Our not-quite-triangular itinerary through east/central China
Strolling through Mao’s native province of Hunan, I can’t help but wonder. This is all pretty cool, and I got to see some crazy mountains and temples, but when my favorite parts of it all were spending the night in a tent inside an abandoned house, and looking at a bunch of monkeys for way too much time, what does that tell me about my (relatively) expensive tour?
Wild camping taught me there’s always a plan B when the sky is your roof
Planned tourist trips are fine. Even necessary if I want to cover as much ground as I’m able in the 4 months I have in the middle kingdom; but I think they might be fundamentally different things from open-ended travelling periods. I mean, there’s definitely a spectrum. Watching a movie at the cinema isn’t the same as watching it on netflix.
Mother and son in Uncanny Valley
This feeling tells me what I’m probably looking for right now is a certain”on your own”-ness, the feeling of dealing with the unexpected myself, and of being responsible for whatever happens to me to a degree.

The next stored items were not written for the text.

First-principles data

formula; space group; system; method; result
L-Mg2NF; -; for T = 600 K; r²SCAN; "lattice thermal conductivity (κl) along [100] 7.4 W/m-K; κ_lat (b axis) 7.4 W/m-K; κph ∥ c 5.1 W/m-K"
SrZn2Ti2O7; Imm2; for T = 600 K; r²SCAN; "lattice thermal conductivity (κl) along [100] 3.8 W/m-K; κ_lat (b axis) 2.8 W/m-K; κph ∥ c 2.5 W/m-K"
Mg5CdO6; C2/m; for T = 300 K; r²SCAN; "lattice thermal conductivity (κl) along [100] 9.4 W/m-K; κ_lat (b axis) 8.2 W/m-K; κph ∥ c 10 W/m-K"
SrCa3Ge2; Pmc21; at 300 K; r²SCAN; "lattice thermal conductivity (κl) along [100] 1.4 W/m-K; κ_lat (b axis) 1.2 W/m-K; κph ∥ c 1.4 W/m-K"
Zn2Cr3O8; P63mc; for T = 300 K; r²SCAN+U; "lattice thermal conductivity κL 7.8 W/m-K; phonon thermal conductivity of the isotopically pure crystal 7.9 W/m-K; lattice thermal conductivity including grain-boundary scattering (100 nm grains) 5.0 W/m-K; thermal diffusivity due to phonons 2.6 mm²/s; volumetric heat capacity at constant volume 2.96 MJ/(m³ K); anharmonic phonon line width in % of frequency (heat-capacity-weighted average) 1.8"
Ca2CdP2; Cmc21; for T = 600 K; r²SCAN; "lattice thermal conductivity (κl) along [100] 1.8 W/m-K; κ_lat (b axis) 1.1 W/m-K; κph ∥ c 1.3 W/m-K"
ferrobustamite (Ca5FeSi6O18); -; for T = 600 K; r²SCAN+U; "lattice thermal conductivity (κl) along [100] 2.9 W/m-K; κ_lat (b axis) 1.8 W/m-K; κph ∥ c 2.0 W/m-K"
RaZnAsF; P4/nmm; for T = 300 K; r²SCAN; "lattice thermal conductivity (κl) along [100] 3.9 W/m-K; κ_lat (b axis) 3.9 W/m-K; κph ∥ c 2.5 W/m-K"
SrMg2O3; Immm; at 600 K; r²SCAN; "lattice thermal conductivity (κl) along [100] 5.2 W/m-K; κ_lat (b axis) 6.7 W/m-K; κph ∥ c 4.7 W/m-K"
ordered Hf0.25Zr0.75O2; P-1; for T = 300 K; r²SCAN; "lattice thermal conductivity (κl) along [100] 8.5 W/m-K; κ_lat (b axis) 7.7 W/m-K; κph ∥ c 9.1 W/m-K"
YbIn2Se4; Cccm; at 300 K; r²SCAN+rVV10; "lattice thermal conductivity κL 0.88 W/m-K; phonon thermal conductivity of the isotopically pure crystal 0.88 W/m-K; lattice thermal conductivity including grain-boundary scattering (100 nm grains) 0.71 W/m-K; thermal diffusivity due to phonons 0.59 mm²/s; volumetric heat capacity at constant volume 1.50 MJ/(m³ K); anharmonic phonon line width in % of frequency (heat-capacity-weighted average) 4.0"
BaY2S4; Cmcm; for T = 300 K; r²SCAN+rVV10; "lattice thermal conductivity (κl) along [100] 4.5 W/m-K; κ_lat (b axis) 2.8 W/m-K; κph ∥ c 2.8 W/m-K"
MoSeCl3; C2/c; for T = 300 K; r²SCAN+U+rVV10; "lattice thermal conductivity κL 1.2 W/m-K; phonon thermal conductivity of the isotopically pure crystal 1.2 W/m-K; lattice thermal conductivity including grain-boundary scattering (100 nm grains) 0.98 W/m-K; thermal diffusivity due to phonons 0.79 mm²/s; volumetric heat capacity at constant volume 1.55 MJ/(m³ K); anharmonic phonon line width in % of frequency (heat-capacity-weighted average) 2.1"
SrB2O4; P21/c; for T = 600 K; r²SCAN; "lattice thermal conductivity (κl) along [100] 3.1 W/m-K; κ_lat (b axis) 4.6 W/m-K; κph ∥ c 6.0 W/m-K"
Aurivillius-phase CaBi2Ta2O9; Cmc21; for T = 300 K; r²SCAN; "lattice thermal conductivity κL 1.5 W/m-K; phonon thermal conductivity of the isotopically pure crystal 1.5 W/m-K; lattice thermal conductivity including grain-boundary scattering (100 nm grains) 1.5 W/m-K; thermal diffusivity due to phonons 0.62 mm²/s; volumetric heat capacity at constant volume 2.47 MJ/(m³ K); anharmonic phonon line width in % of frequency (heat-capacity-weighted average) 4.5"
CsAgPSe3; P21/c; for T = 300 K; r²SCAN+rVV10; "lattice thermal conductivity (κl) along [100] 0.50 W/m-K; κ_lat (b axis) 0.35 W/m-K; κph ∥ c 0.39 W/m-K"
ordered Ga0.5Al0.5BO3; R-3; for T = 600 K; r²SCAN; "lattice thermal conductivity (κl) along [100] 10 W/m-K; κ_lat (b axis) 10 W/m-K; κph ∥ c 9.0 W/m-K"
SrVO(PO4); C2/c; for T = 300 K; r²SCAN+U; "lattice thermal conductivity (κl) along [100] 4.1 W/m-K; κ_lat (b axis) 3.4 W/m-K; κph ∥ c 3.8 W/m-K"
zinc-blende GaN; F-43m; at 600 K; r²SCAN; "lattice thermal conductivity κL 100 W/m-K; phonon thermal conductivity of the isotopically pure crystal 120 W/m-K; lattice thermal conductivity including grain-boundary scattering (100 nm grains) 47 W/m-K; thermal diffusivity due to phonons 31 mm²/s; volumetric heat capacity at constant volume 3.29 MJ/(m³ K); anharmonic phonon line width in % of frequency (heat-capacity-weighted average) 0.42"
CdAlAsSe; R3m; for T = 300 K; r²SCAN+rVV10; "lattice thermal conductivity (κl) along [100] 12 W/m-K; κ_lat (b axis) 12 W/m-K; κph ∥ c 9.0 W/m-K"
KBiW2O8; C2/c; for T = 300 K; r²SCAN; "lattice thermal conductivity κL 1.5 W/m-K; phonon thermal conductivity of the isotopically pure crystal 1.5 W/m-K; lattice thermal conductivity including grain-boundary scattering (100 nm grains) 1.4 W/m-K; thermal diffusivity due to phonons 0.63 mm²/s; volumetric heat capacity at constant volume 2.32 MJ/(m³ K); anharmonic phonon line width in % of frequency (heat-capacity-weighted average) 3.3"
As2SeS2; P21/c; for T = 300 K; r²SCAN+rVV10; "lattice thermal conductivity κL 1.5 W/m-K; phonon thermal conductivity of the isotopically pure crystal 1.5 W/m-K; lattice thermal conductivity including grain-boundary scattering (100 nm grains) 1.1 W/m-K; thermal diffusivity due to phonons 0.93 mm²/s; volumetric heat capacity at constant volume 1.58 MJ/(m³ K); anharmonic phonon line width in % of frequency (heat-capacity-weighted average) 1.7"
Y3FeO6; Cmc21; at 600 K; r²SCAN+U; "lattice thermal conductivity (κl) along [100] 2.7 W/m-K; κ_lat (b axis) 2.3 W/m-K; κph ∥ c 3.7 W/m-K"
YbCuW2O8; P2/c; for T = 600 K; r²SCAN; "lattice thermal conductivity (κl) along [100] 1.7 W/m-K; κ_lat (b axis) 0.76 W/m-K; κph ∥ c 1.3 W/m-K"
Zn3Mn9O16; P-4m2; for T = 300 K; r²SCAN+U; "lattice thermal conductivity (κl) along [100] 18 W/m-K; κ_lat (b axis) 18 W/m-K; κph ∥ c 10 W/m-K"
HfH2Te; R3m; for T = 300 K; r²SCAN; "lattice thermal conductivity κL 7.4 W/m-K; phonon thermal conductivity of the isotopically pure crystal 7.5 W/m-K; lattice thermal conductivity including grain-boundary scattering (100 nm grains) 4.9 W/m-K; thermal diffusivity due to phonons 4.0 mm²/s; volumetric heat capacity at constant volume 1.85 MJ/(m³ K); anharmonic phonon line width in % of frequency (heat-capacity-weighted average) 3.5"
Zn2P2Se6; R-3; for T = 300 K; r²SCAN+rVV10; "lattice thermal conductivity (κl) along [100] 1.2 W/m-K; κ_lat (b axis) 1.2 W/m-K; κph ∥ c 0.66 W/m-K"
ordered SrTe0.2Se0.8; I4/m; for T = 600 K; r²SCAN+rVV10; "lattice thermal conductivity κL 3.5 W/m-K; phonon thermal conductivity of the isotopically pure crystal 3.6 W/m-K; lattice thermal conductivity including grain-boundary scattering (100 nm grains) 2.7 W/m-K; thermal diffusivity due to phonons 2.7 mm²/s; volumetric heat capacity at constant volume 1.30 MJ/(m³ K); anharmonic phonon line width in % of frequency (heat-capacity-weighted average) 2.3"
Y2NiPdO6; P21/c; for T = 300 K; r²SCAN+U; "lattice thermal conductivity (κl) along [100] 5.2 W/m-K; κ_lat (b axis) 6.2 W/m-K; κph ∥ c 4.9 W/m-K"
Nb2O3; R-3; for T = 600 K; r²SCAN; "lattice thermal conductivity (κl) along [100] 5.5 W/m-K; κ_lat (b axis) 5.5 W/m-K; κph ∥ c 6.2 W/m-K"
Ca6MnO8; Fm-3m; for T = 600 K; r²SCAN+U; "lattice thermal conductivity κL 4.8 W/m-K; phonon thermal conductivity of the isotopically pure crystal 4.9 W/m-K; lattice thermal conductivity including grain-boundary scattering (100 nm grains) 3.7 W/m-K; thermal diffusivity due to phonons 1.7 mm²/s; volumetric heat capacity at constant volume 2.85 MJ/(m³ K); anharmonic phonon line width in % of frequency (heat-capacity-weighted average) 3.6"
kermesite (Sb2OS2); P-1; for T = 300 K; r²SCAN+rVV10; "lattice thermal conductivity κL 2.1 W/m-K; phonon thermal conductivity of the isotopically pure crystal 2.1 W/m-K; lattice thermal conductivity including grain-boundary scattering (100 nm grains) 1.7 W/m-K; thermal diffusivity due to phonons 1.3 mm²/s; volumetric heat capacity at constant volume 1.65 MJ/(m³ K); anharmonic phonon line width in % of frequency (heat-capacity-weighted average) 2.7"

Karst peaks are the stuff of dreams
In defense of sight-seeing, I don’t think it’s a waste of time. There are things you do keep after the pleasurable fact. I like to think of it as gathering “dream material”. Memories of places you inhabit stick with you more or less permanently, stored in the boundless unconscious. There they become available for your imagination to draw from and to melt into the countless other things you’ve seen, manifesting themselves in your dreams, making them and you richer and deeper. Like soul-fertilizer.